In this case, although the children attended school in French Saint Martin, it is clear that the country in which they lived (i.e. , had a home) was Dutch Sint Maarten. Because there is only one country in which the children lived, our analysis is complete and we need not proceed to the fact-intensive inquiry. We hold that the children were habitual residents of Dutch Sint Maarten alone. Because Dutch Sint Maarten does not recognize the Hague Convention, the Convention does not apply to this case and the petition must be dismissed. See Hague Convention, supra, at arts. 4 & 35. VI. CONCLUSION

As we observe supra note 8, the District Court found that Didon owned a two-unit apartment building in French Saint Martin. However, the testimony credited by the District Court made clear that the family stayed there together only five or six times a year and so the children did not live in French Saint Martin. Indeed, the District Court found that “[p]rior to Dominguez's departure with the children, the family unit had been living together [in Dutch Sint Maarten] since A.D.'s birth in 2010.” App. vol. I at 21.

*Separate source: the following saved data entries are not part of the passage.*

With r2SCAN, we obtain for lakargiite (CaZrO3) a fully quasi-harmonic mean linear thermal expansivity at T = 300 K computed with r2SCAN of 8.7 10⁻⁶/K, a r²SCAN fraction of the positive part of CTE(300 K) compensated by modes with γ_i < 0 of 0.00 %, a minimum principal CTE α_min at 300 K (r2SCAN) of 2.1 10⁻⁶/K, a largest principal thermal expansion coefficient at 300 K calculated with r2SCAN of 12.6 10⁻⁶/K, a spread of the three axial thermal expansion coefficients at 300 K (r2SCAN) of 10.6 10⁻⁶/K and a thermal expansion coefficient along the axis of lowest expansion at 300 K calculated with r2SCAN of 2.1 10⁻⁶/K. Experiment gives it a linear thermal expansion coefficient of 10.5 10⁻⁶/K (mean over a temperature range).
compound & symmetry & system & theory & remark & result \\
\hline
cleavage of adsorbed SiBrI₂ into adsorbed SiI₂ and one Br adatom on the Si-terminated (021) face of TiSi₂ in the C49 structure (lattice constants ordered a < c < b) & - & - & optB88-vdW//rev-vdW-DF2 & the same calculation in rev-vdW-DF2 missed its lab check; the surface itself rearranges; an adsorbate has partly split; the barrier may be far too high, as the path may not begin at the reactant's lowest pose; an earlier saddle may be higher & activation barrier from the adsorbed reactant 0.49 eV \\
clean Mo(110) & - & Cl atom (in Cl2Ti; bonded to Ti, and to Mo of the surface) of the adsorbed product of the step TiCl3* → TiCl2* + Cl* (earlier: TiCl4 dissociates at its bond to Cl), at a coverage of 0.89/nm² & PBEsol ΔSCF on r2SCAN+rVV10 geometries & not checked against measurements; the product may have lower forms & core-level Cl 2p3/2 binding-energy shift (relative to Cl bonded to Ti in gaseous TiCl4, after adding the adsorbate-free surface's work function) -2.29 eV \\
hydroxyl-terminated α-Al₂O₃(0001) (15.3 μ-OH/nm²) & - & gain peak (mostly the antisymmetric deformation of CH3 bonded to Si) in the infrared difference spectrum (after less before, reacting groups only, field normal to the surface, 20 cm-1 line width) of the step O-H* + SiMe3(NMe2) → O-SiMe3* + HNMe2, in-plane cell area of 1.4 nm² & r2SCAN+rVV10 & not checked against measurements; the product may have lower forms & infrared intensity gained (per cell, as that of one line of the same height) 5.6 km/mol \\
surface-hydroxylated m-ZrO₂(-111) having 4.5 bridging hydroxyls (OH) per nm² and then taking up 1.5 HF/nm² & - & surface area of 1.33 nm² per cell & r2SCAN+rVV10 & a rebuilt layer, which a real surface needn't reach; from a provisional projection & mean ICOHP of the intact back bonds to Zr before the modification (surface O bonded to 1 H of the added atoms) -2.55 eV; mean ICOHP of the intact back bonds to Zr after the modification (surface O bonded to 1 H of the added atoms) -2.82 eV \\
cyclo[CH2CH2CH2CH2CH2CH2CHCH] adsorbed on Si-terminated IrSi(011) (axes b < a < c) & - & - & rev-vdW-DF2 & - & shortest bond from adsorbate C to surface Ir 2.22 Å; shortest bond from adsorbate C to surface Si 1.90 Å; longest C-C bond length within the adsorbate 1.54 Å \\
F⁺ fragment ion production via e⁻ + SiF₃(SH) → SiF₂(SH) + F⁺ + 2e⁻ in the gas phase & - & - & CCSD(T)//ωB97X-D3(BJ) & not checked against measurements & thermochemical threshold energy at 0 K 24.25 eV \\
the gas-phase dissociative electron attachment e⁻ + GeH2Cl2 → GeHCl2 + H⁻ & - & - & B2GP-PLYP-D3(BJ)//ωB97X-D3(BJ) & not checked against measurements & thermochemical threshold energy at 0 K 2.84 eV \\
CuNbTe₂ & P2₁/m, no. 11 & r²SCAN meta-GGA geometry, axes labelled c, a, b from longest to shortest & HSE06 + Boltzmann transport with a constant relaxation time & the same calculation in r2SCAN missed its lab check on Hall coefficients for a constant mean free path; so anisotropic that a polycrystal's value can lie far from the mean & ordinary weak-field Hall coefficient at 295 K (negative if electron-like) (averaged over directions) 5.71 ×10⁻¹⁰ m³/C \\
amorphous InGaZnO₄ & - & Ga atom (bonded to 4 O; 3.10 Å from the defect) at an O vacancy holding two H (charge 0; as two H on metals; the missing O was bonded to 2 Ga and 1 Zn; nearest metals Ga at 1.9 Å, Zn at 2.1 Å, Ga at 2.5 Å, Ga at 3.1 Å and Zn at 3.4 Å) & HSE06 on r2SCAN geometries & such values missed their lab check; a learned potential made the glass; the sign means little, as η is near 1 & quadrupole coupling C_Q of ⁷¹Ga -17.8 MHz \\
gas-phase reaction Sn(vinyl)4 → SnH(vinyl)3 + C2H2 & - & - & r2SCAN-D4//PBE0-D3(BJ) & not checked against measurements & reaction enthalpy at 298 K 167.0 kJ/mol \\
amorphous 1:2:1 indium-gallium-zinc oxide & - & H atom (neighbours Ga at 1.60 Å (which has 3 O), Ga at 2.20 Å (3 O), In at 2.23 Å (4 O); nearest O at 2.65 and 2.69 Å) at an O vacancy holding one H (charge 0; as H on metal; the missing O was bonded to 1 In, 2 Ga and 1 Zn; nearest metals Ga at 1.7 Å, In at 1.8 Å, Ga at 2.1 Å, Zn at 2.6 Å and Zn at 3.6 Å) & LAK on r2SCAN geometries & not checked against measurements; a learned potential made the glass; this form is never the stable one in HSE06 & isotropic ¹H hyperfine coupling 105 MHz; principal ¹H hyperfine value (smallest in size) 96.0 MHz; principal ¹H hyperfine value (middle in size) 98.0 MHz; principal ¹H hyperfine value (largest in size) 121 MHz \\
homogeneous gas-phase protolytic reaction between Al(CH₃)₂Cl and HCOOH producing Al(HCOO)(CH₃)₂ and HCl & - & - & transition-state theory with Eckart tunneling on ωB97M-V//ωB97X-D3(BJ) & this method missed its lab check on rates; overstated, as the saddle lies below the reactants & log10 of the rate constant in cm³ molecule⁻¹ s⁻¹ (100 °C, high-pressure limit) -11.9; log10 of the rate constant in cm³ molecule⁻¹ s⁻¹ (200 °C, high-pressure limit) -12.4; log10 of the rate constant in cm³ molecule⁻¹ s⁻¹ (300 °C, high-pressure limit) -12.6; log10 of the rate constant in cm³ molecule⁻¹ s⁻¹ (400 °C, high-pressure limit) -12.7 \\
Ta(NH)I* on the N-terminated ε-TaN(10-11) surface & - & - & rev-vdW-DF2 & this method missed its lab check & formation energy (against Ta(s), HI(g), NH3(g) and H2(g)) -3.28 eV \\
Ge-substituted Pca2₁ Hf₀.₅Zr₀.₅O₂, 6.25% of cation sites & - & (111)-oriented film, ε = -2% (biaxial), one Hf₁₅Zr₁₅Ge₂O₆₄ special quasirandom structure, monodomain, x1 along the long cell axis, x3 along P referenced to fluorite & PBEsol & not checked against measurements & piezoelectric constant d33,f of a clamped film (along its normal) -10.00 pm/V \\
α-cristobalite SiO2(101) with 4.9 single silanols per nm² & - & band of the antisymmetric C-H stretch of CH3 bonded to O (2 modes per cell) at the reacting site after the step O-H* + Hf(MeCp)2Me(OMe) → O-Hf(MeCp)2(OMe)* + CH4, 1.6 nm² cell & PBEsol & the product may have lower forms & mean length of the stretching bonds 1.105 Å \\
the reaction CH3CCH* → CH3C* + CH* on Al-terminated Al3Ti(110) & - & - & rev-vdW-DF2 & - & C-C distance in the transition state (breaking bond) 2.10 Å; magnitude of the transition state's imaginary frequency (rigid slab) 288 cm-1; net Bader charge on the adsorbate in the transition state -2.95 e; zero-point correction to the forward barrier -0.06 eV \\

{"formula": "tetragonal Ga2Ni2Sr", "sg": "I4/mmm", "xc": "r²SCAN", "volume [Å³ per atom]": 18.2}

See supra note 5 and accompanying text.

Our dismissal of the petition is not limited to Dominguez's appeal of the District Court's grant of the petition as to A.D. Because the Hague Convention does not apply to this case, our dismissal must also extend to Didon's appeal of the District Court's denial of the petition as to J.D.


For the foregoing reasons, we will vacate the District Court's judgments and dismiss the petition. We will also instruct the District Court to order that A.D. be returned to the United States forthwith. The Clerk of Court will issue the mandate immediately.